__Task details__
Check each of these statements against the text below on RBI liquidity, answering yes if it agrees and no if it does not, and quote the deciding words exactly. 1. Rs 1 of RBI liquidity takes about a year to multiply into Rs 5.1 of credit. 2. The industrial season from April to September is described as slack. 3. The expected monthly injection in the June quarter is Rs 250-300 billion.
**** Excerpt to read
By Indranil Sen Gupta & Aastha Gudwani
The standing call for a RBI OMO calendar for June stands. However, the money market will still be in slight deficit/neutral mode, as Governor Shaktikanta Das indicated, rather than surplus/reverse repo that the market seems to be pricing. There, of course, could be spells of reverse repo mode though. Expect RBI to commit a monthly injection of Rs 150-200 billion in the June quarter via RBI OMO and/or FX intervention at end-March or on April 4. Why? Liquidity injected in the ‘slack’ April-September industrial season will avoid a 2018-type credit crunch in the ‘busy’ October-March season. It takes about 6 months for Rs 1 of RBI liquidity to ‘multiply’ into Rs 5.1 of credit. Secondly, this, along with RBI rate cuts, will contain yields to create room for lending rate cuts. Finally, an assurance of sufficient liquidity will catalyse lending rate cuts. Governor Das’s decision to announce a RBI OMO calendar for the March quarter has already defused the liquidity crunch. On balance, expect the RBI MPC to cut 25 bps each on April 4 and June/August with March inflation tracking 3%. It could front-load 50 bps if a liquidity calendar, set out end-March, does not set off lending rate cuts.
********
**** Data provided
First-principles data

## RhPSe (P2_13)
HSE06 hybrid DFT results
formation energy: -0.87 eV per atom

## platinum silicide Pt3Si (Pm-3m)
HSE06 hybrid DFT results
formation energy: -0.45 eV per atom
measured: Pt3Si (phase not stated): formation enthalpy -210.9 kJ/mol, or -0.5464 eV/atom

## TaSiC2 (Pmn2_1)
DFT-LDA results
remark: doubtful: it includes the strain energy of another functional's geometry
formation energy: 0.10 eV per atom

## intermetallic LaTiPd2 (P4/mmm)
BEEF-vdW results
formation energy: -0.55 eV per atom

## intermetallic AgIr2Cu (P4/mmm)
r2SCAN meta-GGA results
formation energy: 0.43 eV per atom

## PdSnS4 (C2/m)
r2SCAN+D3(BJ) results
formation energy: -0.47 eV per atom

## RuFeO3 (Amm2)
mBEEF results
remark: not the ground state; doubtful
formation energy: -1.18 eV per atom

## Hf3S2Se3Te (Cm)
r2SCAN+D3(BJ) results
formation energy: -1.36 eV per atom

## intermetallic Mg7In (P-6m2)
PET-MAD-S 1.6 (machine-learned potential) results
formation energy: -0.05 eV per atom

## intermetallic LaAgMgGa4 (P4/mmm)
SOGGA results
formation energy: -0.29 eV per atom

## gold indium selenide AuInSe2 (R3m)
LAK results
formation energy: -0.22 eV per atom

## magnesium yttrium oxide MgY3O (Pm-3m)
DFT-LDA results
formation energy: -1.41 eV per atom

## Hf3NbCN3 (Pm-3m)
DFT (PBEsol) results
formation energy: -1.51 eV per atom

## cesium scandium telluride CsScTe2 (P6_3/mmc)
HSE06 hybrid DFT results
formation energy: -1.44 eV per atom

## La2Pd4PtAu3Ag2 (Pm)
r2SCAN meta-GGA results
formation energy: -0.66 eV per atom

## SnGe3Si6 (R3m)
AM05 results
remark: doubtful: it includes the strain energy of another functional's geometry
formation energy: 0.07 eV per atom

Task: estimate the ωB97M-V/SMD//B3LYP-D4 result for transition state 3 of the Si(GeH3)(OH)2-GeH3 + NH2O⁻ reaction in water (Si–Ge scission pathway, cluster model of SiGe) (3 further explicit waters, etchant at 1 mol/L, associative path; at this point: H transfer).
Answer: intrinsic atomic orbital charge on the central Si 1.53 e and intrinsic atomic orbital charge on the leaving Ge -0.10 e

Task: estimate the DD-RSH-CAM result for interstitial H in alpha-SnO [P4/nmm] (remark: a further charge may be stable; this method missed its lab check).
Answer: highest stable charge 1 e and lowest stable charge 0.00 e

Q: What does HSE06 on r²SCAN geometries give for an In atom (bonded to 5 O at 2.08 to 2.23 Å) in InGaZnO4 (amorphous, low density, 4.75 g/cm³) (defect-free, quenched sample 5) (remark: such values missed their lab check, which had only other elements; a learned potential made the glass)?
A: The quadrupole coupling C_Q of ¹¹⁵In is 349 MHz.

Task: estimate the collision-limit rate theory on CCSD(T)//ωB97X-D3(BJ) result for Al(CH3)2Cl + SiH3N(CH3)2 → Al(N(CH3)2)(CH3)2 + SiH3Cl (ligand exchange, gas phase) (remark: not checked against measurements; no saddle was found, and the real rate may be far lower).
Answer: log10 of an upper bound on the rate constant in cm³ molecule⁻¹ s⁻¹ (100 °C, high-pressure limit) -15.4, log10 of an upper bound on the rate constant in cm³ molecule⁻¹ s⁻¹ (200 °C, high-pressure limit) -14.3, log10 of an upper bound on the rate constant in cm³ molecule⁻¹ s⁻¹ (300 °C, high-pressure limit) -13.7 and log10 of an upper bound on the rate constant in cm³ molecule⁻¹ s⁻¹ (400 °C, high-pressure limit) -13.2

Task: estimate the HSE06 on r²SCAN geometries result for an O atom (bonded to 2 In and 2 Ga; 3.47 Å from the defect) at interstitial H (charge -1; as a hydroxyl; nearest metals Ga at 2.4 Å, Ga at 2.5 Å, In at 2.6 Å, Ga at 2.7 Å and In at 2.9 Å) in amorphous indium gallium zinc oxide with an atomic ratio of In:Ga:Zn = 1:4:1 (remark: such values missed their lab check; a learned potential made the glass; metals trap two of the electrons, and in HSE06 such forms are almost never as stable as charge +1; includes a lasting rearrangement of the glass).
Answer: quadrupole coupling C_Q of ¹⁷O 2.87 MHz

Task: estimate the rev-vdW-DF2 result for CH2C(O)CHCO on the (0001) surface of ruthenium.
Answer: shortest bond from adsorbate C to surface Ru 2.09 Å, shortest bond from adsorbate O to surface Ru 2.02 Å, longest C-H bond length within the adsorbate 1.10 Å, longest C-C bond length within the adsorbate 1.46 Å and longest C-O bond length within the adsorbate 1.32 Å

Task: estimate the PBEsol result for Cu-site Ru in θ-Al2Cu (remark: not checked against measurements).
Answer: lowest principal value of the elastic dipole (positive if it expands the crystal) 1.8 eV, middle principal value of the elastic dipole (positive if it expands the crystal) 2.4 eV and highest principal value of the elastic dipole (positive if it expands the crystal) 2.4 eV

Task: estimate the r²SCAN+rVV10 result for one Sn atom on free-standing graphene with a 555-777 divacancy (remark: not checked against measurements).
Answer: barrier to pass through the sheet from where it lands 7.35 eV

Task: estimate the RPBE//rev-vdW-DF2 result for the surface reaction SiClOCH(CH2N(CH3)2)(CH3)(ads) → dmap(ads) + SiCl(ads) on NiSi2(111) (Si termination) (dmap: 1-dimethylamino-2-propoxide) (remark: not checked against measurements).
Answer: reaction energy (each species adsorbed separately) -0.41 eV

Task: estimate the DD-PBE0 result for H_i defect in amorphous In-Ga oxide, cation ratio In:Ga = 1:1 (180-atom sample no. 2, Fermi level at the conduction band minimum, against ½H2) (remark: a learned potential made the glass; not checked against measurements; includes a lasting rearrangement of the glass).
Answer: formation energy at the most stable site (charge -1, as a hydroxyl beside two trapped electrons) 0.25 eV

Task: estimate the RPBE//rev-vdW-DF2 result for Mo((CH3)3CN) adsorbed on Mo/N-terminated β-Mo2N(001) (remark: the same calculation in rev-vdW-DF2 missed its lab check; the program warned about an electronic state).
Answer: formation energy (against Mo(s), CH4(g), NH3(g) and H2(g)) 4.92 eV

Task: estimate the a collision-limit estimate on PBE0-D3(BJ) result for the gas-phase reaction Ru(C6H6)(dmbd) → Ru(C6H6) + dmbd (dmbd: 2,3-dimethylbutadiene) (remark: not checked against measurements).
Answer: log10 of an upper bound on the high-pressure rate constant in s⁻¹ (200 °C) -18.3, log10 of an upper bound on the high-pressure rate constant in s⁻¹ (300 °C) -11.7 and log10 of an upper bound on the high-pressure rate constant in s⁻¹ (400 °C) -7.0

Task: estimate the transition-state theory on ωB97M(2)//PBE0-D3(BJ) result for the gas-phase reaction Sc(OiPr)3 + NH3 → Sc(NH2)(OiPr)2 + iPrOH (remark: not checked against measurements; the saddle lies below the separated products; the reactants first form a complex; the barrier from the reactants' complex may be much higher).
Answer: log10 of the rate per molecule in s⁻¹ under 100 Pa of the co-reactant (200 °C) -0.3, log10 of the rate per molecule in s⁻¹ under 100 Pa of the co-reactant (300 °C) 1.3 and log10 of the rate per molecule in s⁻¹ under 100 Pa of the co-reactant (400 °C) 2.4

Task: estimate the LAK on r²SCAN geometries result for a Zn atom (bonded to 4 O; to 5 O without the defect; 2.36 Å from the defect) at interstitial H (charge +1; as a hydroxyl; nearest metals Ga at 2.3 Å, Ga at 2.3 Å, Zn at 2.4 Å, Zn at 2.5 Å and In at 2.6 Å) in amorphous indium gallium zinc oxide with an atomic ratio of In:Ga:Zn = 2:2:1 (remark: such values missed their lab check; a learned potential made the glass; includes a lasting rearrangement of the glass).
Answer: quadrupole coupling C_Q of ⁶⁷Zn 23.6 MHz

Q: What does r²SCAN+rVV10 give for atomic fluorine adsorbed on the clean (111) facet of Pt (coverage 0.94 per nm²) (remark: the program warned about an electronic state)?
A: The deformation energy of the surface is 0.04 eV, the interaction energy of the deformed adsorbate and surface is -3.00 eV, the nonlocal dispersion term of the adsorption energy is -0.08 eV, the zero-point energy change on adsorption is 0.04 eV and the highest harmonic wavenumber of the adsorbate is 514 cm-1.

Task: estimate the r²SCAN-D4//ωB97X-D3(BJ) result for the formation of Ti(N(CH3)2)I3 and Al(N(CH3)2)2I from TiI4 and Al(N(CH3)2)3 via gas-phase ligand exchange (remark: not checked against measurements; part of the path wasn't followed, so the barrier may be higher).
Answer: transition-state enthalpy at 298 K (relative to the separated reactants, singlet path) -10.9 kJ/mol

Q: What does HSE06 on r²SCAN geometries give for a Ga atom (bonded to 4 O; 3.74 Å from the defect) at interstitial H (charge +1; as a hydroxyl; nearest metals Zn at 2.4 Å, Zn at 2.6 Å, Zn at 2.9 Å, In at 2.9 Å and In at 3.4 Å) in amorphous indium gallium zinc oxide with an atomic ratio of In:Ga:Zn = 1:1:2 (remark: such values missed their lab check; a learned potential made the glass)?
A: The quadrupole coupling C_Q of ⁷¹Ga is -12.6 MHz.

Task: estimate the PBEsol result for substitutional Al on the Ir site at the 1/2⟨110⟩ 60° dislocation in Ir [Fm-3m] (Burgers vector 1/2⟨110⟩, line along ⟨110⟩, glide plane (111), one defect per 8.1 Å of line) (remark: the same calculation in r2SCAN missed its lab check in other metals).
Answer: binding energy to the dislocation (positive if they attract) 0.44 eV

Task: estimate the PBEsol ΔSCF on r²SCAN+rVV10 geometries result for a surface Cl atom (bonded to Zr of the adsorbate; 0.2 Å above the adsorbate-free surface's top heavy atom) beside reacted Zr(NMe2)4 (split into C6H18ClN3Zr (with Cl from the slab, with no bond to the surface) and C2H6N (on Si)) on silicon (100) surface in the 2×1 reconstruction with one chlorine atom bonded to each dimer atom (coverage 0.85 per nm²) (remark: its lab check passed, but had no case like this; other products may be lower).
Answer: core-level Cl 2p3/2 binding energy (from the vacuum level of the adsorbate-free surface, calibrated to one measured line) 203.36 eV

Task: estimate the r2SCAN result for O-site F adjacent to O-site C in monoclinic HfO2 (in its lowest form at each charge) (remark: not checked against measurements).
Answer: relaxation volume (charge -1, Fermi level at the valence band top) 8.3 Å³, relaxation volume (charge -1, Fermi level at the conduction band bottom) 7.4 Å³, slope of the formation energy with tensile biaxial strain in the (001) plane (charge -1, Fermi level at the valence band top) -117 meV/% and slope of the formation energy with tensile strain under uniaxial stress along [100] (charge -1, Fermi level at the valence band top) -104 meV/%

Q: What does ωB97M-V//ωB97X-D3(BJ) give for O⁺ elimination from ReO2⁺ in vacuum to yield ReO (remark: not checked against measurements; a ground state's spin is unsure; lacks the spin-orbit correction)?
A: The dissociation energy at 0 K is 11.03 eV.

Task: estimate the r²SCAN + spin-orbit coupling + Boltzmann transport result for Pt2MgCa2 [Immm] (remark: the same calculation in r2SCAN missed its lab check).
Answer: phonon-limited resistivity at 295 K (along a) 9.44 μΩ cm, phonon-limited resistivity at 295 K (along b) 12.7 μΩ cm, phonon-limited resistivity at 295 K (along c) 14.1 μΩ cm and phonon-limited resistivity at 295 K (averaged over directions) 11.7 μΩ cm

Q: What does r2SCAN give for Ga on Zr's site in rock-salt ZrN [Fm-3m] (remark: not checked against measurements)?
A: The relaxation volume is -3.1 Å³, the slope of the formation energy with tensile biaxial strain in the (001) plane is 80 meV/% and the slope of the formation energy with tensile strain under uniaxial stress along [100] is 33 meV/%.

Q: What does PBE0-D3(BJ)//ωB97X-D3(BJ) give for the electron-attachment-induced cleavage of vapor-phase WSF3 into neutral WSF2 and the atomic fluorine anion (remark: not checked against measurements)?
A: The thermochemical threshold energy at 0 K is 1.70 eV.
********
__Response to the task__
1. No: "It takes about 6 months for Rs 1 of RBI liquidity to ‘multiply’ into Rs 5.1 of credit."
2. Yes: "the ‘slack’ April-September industrial season"
3. No: "a monthly injection of Rs 150-200 billion in the June quarter"